→ **Problem to solve**: In the podcast transcript, at which university does Rafael Grohmann teach?

→ **Exercise text**:
------------------------
“Like A Tinder For Academic Publications” - Open Data Access in Brazil
Mohan Dutta 0:03
ICA Presents.
Mohan Dutta 0:18
Kia ora koutou katoa. From the International Communication Association Podcast Network, this is Interventions from the Global South. In this podcast we listen to the voices of community organizers, activists and intellectuals from and of the Global South, imagining different worlds. My name is Professor Mohan Dutta from Massey University in Aotearoa, New Zealand. Today we have the pleasure of having with us Professor Rafael Grohmann from Brazil.
Mohan Dutta 0:55
Rafael is a professor at Unisinos University in Brazil, the coordinator of the DigiLabour Research Lab and the principal investigator of the Fairwork Project in Brazil. He’s also the director of the Platform Cooperativism Observatory in Brazil, funded by Rosa Luxemburg Stiftung, and a founding member of Labor Tech Research Network. His work focuses on platform labor, worker organization, and data platform coops both inside and beyond academia.
Mohan Dutta 1:32
Today, we will discuss digital sovereignty, and how scholars from the Global South engage platforms distributing academic work, as well as the platforms hosting other forms of labor. We will talk about how translation into multiple languages impacts the way that scholarship and journals are perceived, and also about the open data movement and academic research climate in Brazil and other Global South countries.
Mohan Dutta 2:03
Welcome, Rafael. It's a pleasure to have you here.
Rafael Grohmann 2:07
Thank you, Mohan. Thank you, ICA, for having me in this amazing podcast.
------------------------
→ **Data**:
formula; space group; case; method; remark; ionization potential [eV]; experiment
piemontite (Ca₂MnAl₂Si₃O₁₂(OH)); -; (001) slab, Ca (out of CaO) termination above 2 O, 2 O (out of O₂H), SiO, Si, Mn, O, CaO, O, O, Si, 2 O, 2 Al, 2 O, Si, O, O, CaO, O, Mn, Si, SiO, O₂H, 2 O, O, CaO and 2 Al, from the bulk band edges; HSE06; -; 6.71; -
RuSeS (111); P2₁3, no. 198; 3 Se termination above S, from the bulk band edges; r2SCAN; -; 6.34; -
galaxite (manganese aluminum oxide); -; (110) slab, half a plane of Al termination above O, from the bulk band edges; r2SCAN+U; -; 5.73; -
AgNiF₃ (130); Cmcm, no. 63; Ag termination above F, from the bulk band edges; HSE06; -; 7.11; -
antimony(III) sulfide (010); P1̄, no. 2; S termination above S and Sb, from the bulk band edges; r2SCAN+rVV10; -; 6.30; -
InSbS₃ (101); Pnma, no. 62; Sb termination above S and S, from the bulk band edges; HSE06; -; 5.28; -
KCuAlF6; Pnma; (010) surface, ending in half a plane of F over half a plane of AlF2, half a plane of F and KCuF2, from the bulk band edges; r2SCAN; -; 7.81; -
NiTi₂O₅ (001); Cmcm, no. 63; half a plane of NiO termination above O, from the bulk band edges; r2SCAN+U; -; 5.95; -
perovskite calcium tin oxide (100); -; 2 O termination above Ca, from the bulk band edges; r2SCAN; -; 7.27; CaSnO3 (Pnma): ionisation energy = 8.207 eV (film, 17 nm, in situ UPS)
NiIrF₆ (101̄0); P3̄1c, no. 163; NiF₄ termination above Ir₂F₄, from the bulk band edges; r2SCAN; -; 6.77; -
BaCuSeF (101); P4/nmm, no. 129; Se termination above CuF, from the bulk band edges; HSE06; -; 4.45; BaCuSeF (P4/nmm): ionisation energy = 5.17 eV (film, XPS/UPS)
SrSmCuS3; Pnma; (101) surface, ending in Cu over half a plane of S and S, from the bulk band edges; r2SCAN; 4f levels left out; 5.69; -
huntite-type holmium aluminum borate (011̄2); -; O termination above AlBO (out of HoAlB₂O₂), O and O, from the bulk band edges; HSE06; 4f levels left out; 8.63; -
Cd₂Zn₂TeSe₃ (301̄); C2, no. 5; Cd₂Zn₂TeSe₃ termination above Cd₂Zn₂TeSe₃, from the bulk band edges; HSE06; -; 6.05; -
MgCd₂ZnSe₄ (001); I4̄, no. 82; half a plane of CdZn termination above 2 Se, from the bulk band edges; r2SCAN+rVV10; -; 6.47; -
C₂H₄CuN₈O₂ (010); P1̄, no. 2; NH termination above N, from the bulk band edges; r2SCAN+rVV10; -; 6.73; -
Ba₅Se₄S (010); Immm, no. 71; Ba₅Se₄S termination above Ba₅Se₄S, from the bulk band edges; r2SCAN+rVV10; -; 4.61; -
HfVF₆ (100); Fm3̄m, no. 225; half a plane of F termination above HfVF₄, 2 F and HfVF₄, from the bulk band edges; r2SCAN+U; -; 5.30; -
LiPdGaF₆ (101̄0); P3̄1c, no. 163; half a plane of Pd₂F₄ termination above LiGaF₄, from the bulk band edges; r2SCAN; -; 7.89; -
FeNbF6; P-1; (-111) surface, ending in F over 2 F, from the bulk band edges; r2SCAN+U; -; 5.17; -
TlLuSe₂ (101̄4); R3̄m, no. 166; Se termination above TlLu, from the bulk band edges; HSE06; -; 4.22; -
Cd7ZnTe8; F-43m; (110) surface, ending in Te over half a plane of Cd4Te2 and Cd3ZnTe4, from the bulk band edges; HSE06; -; 5.88; -
Nd₃NiGaS₇ (101̄0); P6₃, no. 173; half a plane of Ni termination above 2 S, from the bulk band edges; r2SCAN; 4f levels left out; 5.80; -
Cu6Zn3Sn3Se4S8; Cm; (20-1) surface, ending in Cu4Se3S (out of Cu6Se4S2) over Zn3Sn3S6, from the bulk band edges; HSE06; -; 5.96; -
Calculated properties

DFT-PBE predicts that a neutral $\mathrm{Vac_{Al}}$ center in A15 V$_3$Al (supercell of 32 atoms) (remark: doubtful) has a density of states within about 0.4 eV of the Fermi level of 1.561 states/eV per atom.

rigid-ion Morse (force field) predicts that a perovskite magnesium metagermanate(001) slab in #62 (9.9 Å thick layer) has a surface energy of 2.0 J/m2.

PET-OMat-S (machine-learned potential) gives a $\mathrm{Sb_{Si}}$ center (site 1 of 2) in ordered Sn$_{0.5}$Si$_{0.5}$C in #156 (1/8 substitution) a substitution energy of 2.3 eV.

GFN1-xTB (tight binding) predicts that a neutral $\mathrm{Ge_{Si}}$ center (site 4 of 5) in ordered Ge$_{0.1}$Si$_{0.9}$ in #119 (supercell of 50 atoms) has a computed widest gap near the Fermi level of 0.300 eV and a computed gap between filled and empty levels of 0.300 eV.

Calculated properties

| Formula | System | Method | Remark | Result |
|---|---|---|---|---|
| gas-phase reaction TiF4 → TiF3 + F | - | rev-vdW-DF2//PBE0-D3(BJ) | - | reaction enthalpy at 298 K 608.6 kJ mol⁻¹ |
| oxidative addition CuCl(g) + HCl(g) → CuHCl2(g) | - | PBE0-D3(BJ)//ωB97X-D3(BJ) | the same calculation in ωB97M-V missed its lab check on transition metals' reaction enthalpies; a species has a lower, rearranged form; a species is a high-lying triplet, not what would really form | enthalpy of reaction at 298 K 158.1 kJ mol⁻¹ |
| the gas-phase reaction TaF4(NMe2) → TaHF4 + MeN=CH2 | - | ωB97M(2)//PBE0-D3(BJ) | not checked against measurements | reaction enthalpy at 298 K 221.2 kJ mol⁻¹ |
| the gas-phase oxidative addition Ir(MeCp) + CH3CH2I → Ir(C2H5)(MeCp)I | - | PW6B95-D3(BJ)//ωB97X-D3(BJ) | the same calculation in ωB97M-V missed its lab check on transition metals' reaction enthalpies; strong spin-orbit coupling is left out | enthalpy of reaction at 298 K -383.8 kJ mol⁻¹ |
| the gas-phase reaction Al(iPr-amd)(CH3)2 → Al(CH3CH(CH3)NC(CH3)NCHCH3)(CH3)2 + CH3 | iPr-amd: N,N'-diisopropylacetamidinate | r²SCAN+rVV10//PBE0-D3(BJ) | not checked against measurements | reaction enthalpy at 298 K 284.0 kJ mol⁻¹ |
| the gas-phase reaction HfCpCl3 + Si(OH)(CH3)(OSiH3)2 → Hf(OSi(CH3)(OSiH3)2)CpCl2 + HCl | second reactant: a molecular model of a silanol beside a methyl; surface modeled: a low-k organosilicate | PW6B95-D3(BJ)//ωB97X-D3(BJ) | not checked against measurements | enthalpy of reaction at 298 K -14.7 kJ mol⁻¹ |
| gas-phase reaction Ir(hfac)(chd) + NH3 → Ir(NH2)(chd) + Hhfac | chd: 1,3-cyclohexadiene, hfac: hexafluoroacetylacetonato | r²SCAN-D4//PBE0-D3(BJ) | not checked against measurements | reaction enthalpy at 298 K 122.6 kJ mol⁻¹ |
| homogeneous gas reaction InF$_3$ + H → InF$_2$ + HF (abstraction by H) | - | ωB97M-V//ωB97X-D3(BJ) | - | enthalpy of reaction at 298 K -137.4 kJ mol⁻¹; Gibbs free energy change for the reaction at 100 °C and 1 bar -152.9 kJ mol⁻¹; Gibbs free energy change for the reaction at 200 °C and 1 bar -156.8 kJ mol⁻¹; Gibbs free energy change for the reaction at 300 °C and 1 bar -160.6 kJ mol⁻¹; Gibbs free energy change for the reaction at 400 °C and 1 bar -164.1 kJ mol⁻¹ |
| gas-phase reaction RuCp2 + Si(OH)(NH2)3 → Ru(OSi(NH2)3)Cp + CpH | second reactant: a molecular model of a silanol on nitride; surface modeled: silicon nitride | PBE0-D3(BJ)//ωB97X-D3(BJ) | not checked against measurements; the new group bends back onto the metal, which a surface may not allow | enthalpy of reaction at 298 K 204.1 kJ mol⁻¹ |
| addition channel of the gas-phase RuOF$_4$ + BH$_3$ reaction leading to RuH(BH$_2$O)F$_4$ | - | r²SCAN-D4//ωB97X-D3(BJ) (ωB97X-V for some structures) | not checked against measurements; spin-contaminated; a species has a lower, rearranged form | enthalpy of reaction at 298 K -159.0 kJ mol⁻¹ |
| protolysis reaction MoF$_6$(g) + HN(CH$_3$)$_2$(g) → Mo(N(CH$_3$)$_2$)F$_5$(g) + HF(g) | - | r²SCAN-D4//ωB97X-D3(BJ) | the same calculation in ωB97M-V missed its lab check on transition metals' reaction enthalpies | enthalpy of reaction at 298 K -6.3 kJ mol⁻¹ |
| gas-phase reaction HN(CH3)2 + Si(O)(OSiH3)2 → Si(OH)(OSiH3)2(N(CH3)2) | second reactant: a molecular model of a silanone, which is an Si=O; surface modeled: silica | PBE0-D3(BJ)//ωB97X-D3(BJ) | not checked against measurements | enthalpy of reaction at 298 K -261.5 kJ mol⁻¹ |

Simulation summary

Within r²SCAN, ZnReO3 (zinc rhenium oxide) [R-3, no. 148] (remark: doubtful) is found to have a hole conductivity effective mass (directional harmonic mean) of 1.288 m₀.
------------------------
→ **Task response**: Unisinos University in Brazil.